Recently, I wrote an article about tech stocks that were acceptable choices for long-term investments, with a specific point that Apple (AAPL) and Google (GOOG) did not fit this category. I received a lot of feedback from readers, and all of it had two specific themes. First, there were names that investors felt should be included, some I agree with, some not (hence this article). Second, the Apple faithful disagreed with my assertion that the company had no place in a retirement portfolio. Before moving on to part two of my list, I'd like to address that second point.
Apple may very well have a legitimate place in an income portfolio once its transition from growth company to value company is complete. Right now, it seems to be stuck in the middle somewhere. The giant cash hoard, while impressive, isn't quite as impactful as it seems. Once you factor in the amount of taxes and other expenses that must be paid to repatriate that cash, the $137 billion is more like $90 billion. Impressive, but that difference is about 10% of Apple's market cap and indeed makes a difference.
A few things need to happen before Apple becomes a viable long-term play. First, the cash definitely needs to be put to work, hopefully in the form of buybacks or acquisitions. The cash flow of the company is enough to raise the dividend to the 4-5% range without tapping in to its savings. I do agree with Tim Cook that a one-time special dividend is not in anyone's best interest. Second, the growth rate of the company must stabilize. With the current quarter looking like the first in Apple's recent history with negative growth, I'm not willing to bet the farm that this is a one-time occurrence.
Don't get me wrong, I LOVE Apple. I'm simply saying that as a retirement investment (meaning with money you can't afford to lose), my attitude is "wait and see" for now. Without further delay, additional tech names that I like for the long term right now are:
- Lexmark Intl (LXK) - With a 4.71% yield, this printing company pays you to wait for the sector to improve. The leading printing companies, including Lexmark, Hewlett-Packard (HPQ), and Canon (CAJ) have suffered from a lack of innovation over the past few years.
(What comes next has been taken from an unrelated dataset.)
Neural-network predictions for known or invented materials (not first-principles results)

ML-r2SCAN predicts that a film of Ca$_{5}$Au$_{2}$ on 6H-SiC(0001) has a γ$_{int}$ of 1.43 J m⁻².
ML-r2SCAN gives a (11$\bar{2}$1)-oriented trigonal Co-Ni-Ir compound CoNi$_{2}$Ir$_{2}$ surface in P31m, No. 157 a workfunction of 5.21 eV.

I personally use an HP Photosmart printer from four years ago, and I can't see any reason to upgrade to the current year models. As the economy continues to improve, enterprises and government agencies will have more money to spend on upgrading their technology. So why Lexmark? The company realizes that its product innovation has been lagging the overall sector, and it has stepped up R&D accordingly. Lexmark spent 10% of its revenue on R&D last year, and also restructured its production centers and changed its strategy to focus on the areas of the printing business with the most profit potential, like laser printers for enterprise applications.
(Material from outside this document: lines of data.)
Sr2CdHfSe5 [Cmc21], (100) surface, from the bulk band edges | ML-r2SCAN+rVV10 | IP 5.15 eV
intermetallic Co2CuAg6Rh3 [R-3m] | ML-DFT (r2SCAN) | electron-phonon resistivity at 300 K 9.2 μΩ-cm
junction between InAs and GaSb0.5625As0.4375, strained to GaSb (001) | ML-HSE06 with spin–orbit coupling (remark: this method failed a lab check) | conduction band offset Ec(GaAs0.4375Sb0.5625) − Ec(InAs) 0.46 eV
YAlRh2Au4S8 [Cm] | ML-r2SCAN+rVV10 | modulus of rigidity 22.2 GPa
R-3m NaErS2(0001) on Fd-3m Si(110), fit 2 | ML-r2SCAN+rVV10 with HSE06 band edges (remark: 4f levels left out) | valence band offset Ev(NaErS2) − Ev(Si) 0.08 eV
Pt3Sn(111)/BeAl2O4(101) (olivine structure) interface | ML-r2SCAN+rVV10 with HSE06 band edges | Schottky barrier to the conduction band 5.13 eV
Hf3Cu on amorphous Al2O3 | ML-DFT (r2SCAN) (remark: a learned potential made the glass; this method failed a lab check) | effective metal work function 3.70 eV
junction between AlAs and GaSb0.25As0.75, strained to GaAs (110) | ML-HSE06 with spin–orbit coupling (remark: this method failed a lab check) | conduction band offset Ec(GaAs0.75Sb0.25) − Ec(AlAs) 0.01 eV
amorphous Si0.57La0.27Mg0.1B0.06O1.61N0.08 | ML-r2SCAN+rVV10 (remark: a learned potential made the glass) | E_form -3.09 eV per atom
magnesium mercury nickel oxide (Mg2HgNi3O6) [R-3m] | ML-r2SCAN+U+rVV10 | modulus of rigidity 59 GPa
titanium manganese cobalt oxide (TiMnCo3O6) [P1] | ML-r2SCAN+U | modulus of rigidity 56 GPa
VO(SO4) [P2_1/c], (001) face, from the bulk band edges | ML-DFT (r2SCAN) | IP 7.54 eV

- STMicroelectronics (STM) - This semiconductor manufacturer has one of the most diverse product portfolios and customer bases in the highly cyclical semiconductor industry, which is why it is my pick from that sector. STM is the largest European semiconductor manufacturer, with products covering all of the major categories of semiconductor devices. Only 24% of the company's revenues are dependent on Europe, with the majority (62%) coming from Asia. As for its diverse customer base, 27% of STM's revenues come from the telecom industry, with the rest coming from automotive (17%), computing (14%), consumer goods (10%) and industrials (9%), and distributors (23%). Therefore, STM's business is not too dependent on any one industry. As far as dividends go, STM pays a yield of just over 5%, making it a great choice for income.
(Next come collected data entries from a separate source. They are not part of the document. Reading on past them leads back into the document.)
Task: estimate the ML-r²SCAN result for Ga5Al [I4/mcm, no. 140].
Answer: ρ × λ (worst axis) 10.0 ×10⁻¹⁶ Ω m²

Q: What does ML-r²SCAN give for Ge2Pt4Cu3Sn [P-4m2, no. 115]?
A: The ρ × λ (worst axis) is 17.6 ×10⁻¹⁶ Ω m².

Task: estimate the ML-r2SCAN+rVV10 result for YSnBi2 [P4/mmm, no. 123].
Answer: ρ × λ (worst axis) 12.7 ×10⁻¹⁶ Ω m²

Q: What does ML-r²SCAN give for ScMn2Mg5 [I4/mmm]?
A: The ρ × λ (worst axis) is 27.0 ×10⁻¹⁶ Ω m².

Q: What does ML-r²SCAN give for V2Ru3In [P-3m1, no. 164]?
A: The ρ × λ (worst axis) is 34.9 ×10⁻¹⁶ Ω m².

Q: What does ML-r²SCAN give for Hf5Zr7B6N8 [P-1]?
A: The ρ × λ (worst axis) is 32.1 ×10⁻¹⁶ Ω m².

Task: estimate the ML-r²SCAN result for PtAu2Mg [P4/mmm, no. 123].
Answer: ρ × λ (worst axis) 24.3 ×10⁻¹⁶ Ω m²

Task: estimate the ML-r²SCAN result for Sc2GaN [Cmcm, no. 63].
Answer: ρ × λ (worst axis) 48.7 ×10⁻¹⁶ Ω m²

Task: estimate the ML-r²SCAN result for Ta2Pt3Zn [P4/mmm].
Answer: ρ × λ (worst axis) 15.2 ×10⁻¹⁶ Ω m²

Task: estimate the ML-r²SCAN result for Mg2Rh3Pt [R-3m, no. 166].
Answer: ρ × λ (worst axis) 13.6 ×10⁻¹⁶ Ω m²

Task: estimate the ML-r²SCAN result for Zr2Pd2C3 [C2/m].
Answer: ρ × λ (worst axis) 33.1 ×10⁻¹⁶ Ω m²

Q: What does ML-r²SCAN give for CaRhPt2 [Aem2, no. 39]?
A: The ρ × λ (worst axis) is 17.5 ×10⁻¹⁶ Ω m².

Q: What does ML-r²SCAN give for Cu3Zn4Ga [C2/m]?
A: The ρ × λ (worst axis) is 11.6 ×10⁻¹⁶ Ω m².

Task: estimate the ML-r²SCAN result for Pt2PZn8 [Immm, no. 71].
Answer: ρ × λ (worst axis) 30.5 ×10⁻¹⁶ Ω m²

Q: What does ML-r²SCAN give for ZrMn6Al6 [I4/mmm, no. 139]?
A: The ρ × λ (worst axis) is 40.7 ×10⁻¹⁶ Ω m².

Q: What does ML-r²SCAN give for Y12Co3Ir3Pt10 [Immm, no. 71]?
A: The ρ × λ (worst axis) is 39.7 ×10⁻¹⁶ Ω m².

Q: What does ML-r²SCAN give for Ba3Ca3Y3Ga6Pt2 [Imm2]?
A: The ρ × λ (worst axis) is 73 ×10⁻¹⁶ Ω m².

Task: estimate the ML-r²SCAN result for La7Zn45Cu4Au9 [I-4m2, no. 119].
Answer: ρ × λ (worst axis) 34.9 ×10⁻¹⁶ Ω m²

Task: estimate the ML-r²SCAN result for Y5CuGa2 [I4/mcm].
Answer: ρ × λ (worst axis) 40.1 ×10⁻¹⁶ Ω m²

Task: estimate the ML-r²SCAN result for La2SiBPd3Au3 [R-3m, no. 166].
Answer: ρ × λ (worst axis) 27.4 ×10⁻¹⁶ Ω m²

Q: What does ML-r²SCAN give for GaPd8In2 [Immm, no. 71]?
A: The ρ × λ (worst axis) is 19.1 ×10⁻¹⁶ Ω m².

Q: What does ML-r²SCAN give for Hg3Zn2F9 [P-3m1, no. 164]?
A: The ρ × λ (worst axis) is 107 ×10⁻¹⁶ Ω m².

Task: estimate the ML-r²SCAN result for AcScTl [P6_3/mmc, no. 194].
Answer: ρ × λ (worst axis) 35.8 ×10⁻¹⁶ Ω m²

Task: estimate the ML-r²SCAN result for Ca2AlGe2 [P4/mbm, no. 127].
Answer: ρ × λ (worst axis) 26.4 ×10⁻¹⁶ Ω m²

Q: What does ML-r²SCAN give for RaHf2F11 [Ibam, no. 72]?
A: The ρ × λ (worst axis) is 193 ×10⁻¹⁶ Ω m².

Task: estimate the ML-r²SCAN result for ErLuZr2Mn2Ru2 [P4/mmm, no. 123].
Answer: ρ × λ (worst axis) 19.8 ×10⁻¹⁶ Ω m²

Task: estimate the ML-r²SCAN result for Li7Sb6Te7 [Fmmm, no. 69].
Answer: ρ × λ (worst axis) 354 ×10⁻¹⁶ Ω m²

Task: estimate the ML-r²SCAN result for Bi2NiRh3Si4 [P-4m2, no. 115].
Answer: ρ × λ (worst axis) 29.5 ×10⁻¹⁶ Ω m²

Q: What does ML-r²SCAN give for Fe2MnNiN [P4/mmm]?
A: The ρ × λ (worst axis) is 17.2 ×10⁻¹⁶ Ω m².

Task: estimate the ML-r²SCAN result for SmPd5Au4 [Cmmm, no. 65].
Answer: ρ × λ (worst axis) 25.1 ×10⁻¹⁶ Ω m²

Task: estimate the ML-r²SCAN result for HfTiBiAs [P-3m1, no. 164].
Answer: ρ × λ (worst axis) 53 ×10⁻¹⁶ Ω m²

Q: What does ML-r²SCAN give for Ca5SnIr4 [P1]?
A: The ρ × λ (worst axis) is 88 ×10⁻¹⁶ Ω m².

- AT&T (T) - NOT Verizon (VZ). While I love Verizon as a company and have written in its favor several times, I feel that it has gotten a bit ahead of itself. The outperformance of Verizon is likely a result of Vodafone (VOD) rumors going around, in addition to higher forward growth expectations (the consensus is 11% annual growth vs. 7.3% for AT&T), but the discrepancy has gotten too great. The yields have separated significantly over the past few months. AT&T now yields 4.94%, significantly more than Verizon's 4.2%. These may sound close, but on a million dollar retirement portfolio, this is a $7,400 difference in annual income! Additionally, Verizon simply seems overvalued, trading at about 21 times earnings, as opposed to a P/E of under 16 for AT&T. For a more extensive explanation of why Verizon is overvalued compared to AT&T, fellow contributor Christopher Grosvenor wrote a great article analyzing just that.
Now, between this list and my last one, long-term investors have a list of six great choices for the technology allocation of their long-term investments. With choices like these and the nice income they provide, there is definitely something for everyone here!
Additional disclosure: I do own Apple LEAPS options and Hewlett-Packard shares, just not in my retirement accounts.